Action item: For the records that follow, please set down exactly the lines between the one holding "Q: What does r2SCAN+rVV10" and the one holding "Q: What does r²SCAN give for Ag2GeS3", inclusive, and only those.
--------------------------------
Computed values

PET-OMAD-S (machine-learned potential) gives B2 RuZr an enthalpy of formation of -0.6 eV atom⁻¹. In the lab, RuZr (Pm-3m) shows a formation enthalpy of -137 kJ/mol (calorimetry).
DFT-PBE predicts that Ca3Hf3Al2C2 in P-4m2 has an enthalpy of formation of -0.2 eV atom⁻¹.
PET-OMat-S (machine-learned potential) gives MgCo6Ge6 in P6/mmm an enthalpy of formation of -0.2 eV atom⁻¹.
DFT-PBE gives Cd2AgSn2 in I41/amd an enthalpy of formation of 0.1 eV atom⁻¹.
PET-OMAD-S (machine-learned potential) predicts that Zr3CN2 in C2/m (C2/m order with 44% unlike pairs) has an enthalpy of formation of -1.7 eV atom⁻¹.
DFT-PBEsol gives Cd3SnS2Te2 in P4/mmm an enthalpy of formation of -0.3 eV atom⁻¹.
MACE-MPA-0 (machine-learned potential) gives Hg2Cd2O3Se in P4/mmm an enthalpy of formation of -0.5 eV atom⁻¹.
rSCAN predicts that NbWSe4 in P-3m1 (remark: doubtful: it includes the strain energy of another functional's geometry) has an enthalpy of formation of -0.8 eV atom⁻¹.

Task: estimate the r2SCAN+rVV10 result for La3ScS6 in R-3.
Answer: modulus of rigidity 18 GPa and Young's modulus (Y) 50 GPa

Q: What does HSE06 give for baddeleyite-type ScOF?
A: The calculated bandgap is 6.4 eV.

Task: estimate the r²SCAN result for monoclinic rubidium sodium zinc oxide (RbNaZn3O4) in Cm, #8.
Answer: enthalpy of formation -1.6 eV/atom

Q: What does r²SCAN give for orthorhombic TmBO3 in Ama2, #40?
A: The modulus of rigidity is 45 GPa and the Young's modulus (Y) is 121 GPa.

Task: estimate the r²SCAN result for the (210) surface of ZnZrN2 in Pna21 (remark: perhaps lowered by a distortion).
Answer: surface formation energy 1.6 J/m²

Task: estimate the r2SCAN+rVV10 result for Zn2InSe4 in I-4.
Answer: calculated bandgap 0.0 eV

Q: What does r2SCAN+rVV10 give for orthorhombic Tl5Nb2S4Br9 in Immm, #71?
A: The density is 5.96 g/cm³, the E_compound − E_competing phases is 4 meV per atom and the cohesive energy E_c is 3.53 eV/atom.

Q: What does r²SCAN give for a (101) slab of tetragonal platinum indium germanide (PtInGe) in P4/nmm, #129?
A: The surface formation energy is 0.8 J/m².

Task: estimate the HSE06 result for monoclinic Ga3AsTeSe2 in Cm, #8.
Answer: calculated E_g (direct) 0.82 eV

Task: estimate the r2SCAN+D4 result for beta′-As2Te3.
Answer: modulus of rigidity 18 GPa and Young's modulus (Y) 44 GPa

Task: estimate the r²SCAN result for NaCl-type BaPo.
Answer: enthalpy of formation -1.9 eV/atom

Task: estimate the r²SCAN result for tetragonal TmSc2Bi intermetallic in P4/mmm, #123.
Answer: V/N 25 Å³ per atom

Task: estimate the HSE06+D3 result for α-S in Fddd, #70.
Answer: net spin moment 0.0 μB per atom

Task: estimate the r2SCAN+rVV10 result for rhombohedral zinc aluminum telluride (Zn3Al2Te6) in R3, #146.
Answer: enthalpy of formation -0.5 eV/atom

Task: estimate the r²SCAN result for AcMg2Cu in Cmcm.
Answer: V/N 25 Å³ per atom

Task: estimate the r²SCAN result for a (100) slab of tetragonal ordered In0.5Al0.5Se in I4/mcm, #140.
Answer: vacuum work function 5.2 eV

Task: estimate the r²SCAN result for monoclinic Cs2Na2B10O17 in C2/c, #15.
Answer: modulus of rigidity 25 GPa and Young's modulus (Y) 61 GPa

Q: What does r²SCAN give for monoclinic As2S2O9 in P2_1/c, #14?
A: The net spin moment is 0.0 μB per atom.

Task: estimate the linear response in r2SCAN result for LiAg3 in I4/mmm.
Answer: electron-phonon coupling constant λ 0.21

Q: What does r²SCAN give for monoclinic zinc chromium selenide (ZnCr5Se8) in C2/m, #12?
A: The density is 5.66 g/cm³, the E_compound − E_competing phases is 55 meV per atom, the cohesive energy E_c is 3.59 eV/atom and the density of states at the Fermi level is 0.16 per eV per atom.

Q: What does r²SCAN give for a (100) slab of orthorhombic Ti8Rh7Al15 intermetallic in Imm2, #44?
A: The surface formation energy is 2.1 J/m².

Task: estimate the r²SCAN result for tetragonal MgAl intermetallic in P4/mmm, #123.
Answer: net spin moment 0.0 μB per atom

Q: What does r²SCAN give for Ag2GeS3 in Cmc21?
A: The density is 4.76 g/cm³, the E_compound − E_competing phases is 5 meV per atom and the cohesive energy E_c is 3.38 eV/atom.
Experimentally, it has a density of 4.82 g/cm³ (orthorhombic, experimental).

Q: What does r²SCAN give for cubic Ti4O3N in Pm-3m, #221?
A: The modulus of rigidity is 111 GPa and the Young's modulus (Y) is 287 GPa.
--------------------------------
Response box:
Q: What does r2SCAN+rVV10 give for orthorhombic Tl5Nb2S4Br9 in Immm, #71?
A: The density is 5.96 g/cm³, the E_compound − E_competing phases is 4 meV per atom and the cohesive energy E_c is 3.53 eV/atom.

Q: What does r²SCAN give for a (101) slab of tetragonal platinum indium germanide (PtInGe) in P4/nmm, #129?
A: The surface formation energy is 0.8 J/m².

Task: estimate the HSE06 result for monoclinic Ga3AsTeSe2 in Cm, #8.
Answer: calculated E_g (direct) 0.82 eV

Task: estimate the r2SCAN+D4 result for beta′-As2Te3.
Answer: modulus of rigidity 18 GPa and Young's modulus (Y) 44 GPa

Task: estimate the r²SCAN result for NaCl-type BaPo.
Answer: enthalpy of formation -1.9 eV/atom

Task: estimate the r²SCAN result for tetragonal TmSc2Bi intermetallic in P4/mmm, #123.
Answer: V/N 25 Å³ per atom

Task: estimate the HSE06+D3 result for α-S in Fddd, #70.
Answer: net spin moment 0.0 μB per atom

Task: estimate the r2SCAN+rVV10 result for rhombohedral zinc aluminum telluride (Zn3Al2Te6) in R3, #146.
Answer: enthalpy of formation -0.5 eV/atom

Task: estimate the r²SCAN result for AcMg2Cu in Cmcm.
Answer: V/N 25 Å³ per atom

Task: estimate the r²SCAN result for a (100) slab of tetragonal ordered In0.5Al0.5Se in I4/mcm, #140.
Answer: vacuum work function 5.2 eV

Task: estimate the r²SCAN result for monoclinic Cs2Na2B10O17 in C2/c, #15.
Answer: modulus of rigidity 25 GPa and Young's modulus (Y) 61 GPa

Q: What does r²SCAN give for monoclinic As2S2O9 in P2_1/c, #14?
A: The net spin moment is 0.0 μB per atom.

Task: estimate the linear response in r2SCAN result for LiAg3 in I4/mmm.
Answer: electron-phonon coupling constant λ 0.21

Q: What does r²SCAN give for monoclinic zinc chromium selenide (ZnCr5Se8) in C2/m, #12?
A: The density is 5.66 g/cm³, the E_compound − E_competing phases is 55 meV per atom, the cohesive energy E_c is 3.59 eV/atom and the density of states at the Fermi level is 0.16 per eV per atom.

Q: What does r²SCAN give for a (100) slab of orthorhombic Ti8Rh7Al15 intermetallic in Imm2, #44?
A: The surface formation energy is 2.1 J/m².

Task: estimate the r²SCAN result for tetragonal MgAl intermetallic in P4/mmm, #123.
Answer: net spin moment 0.0 μB per atom

Q: What does r²SCAN give for Ag2GeS3 in Cmc21?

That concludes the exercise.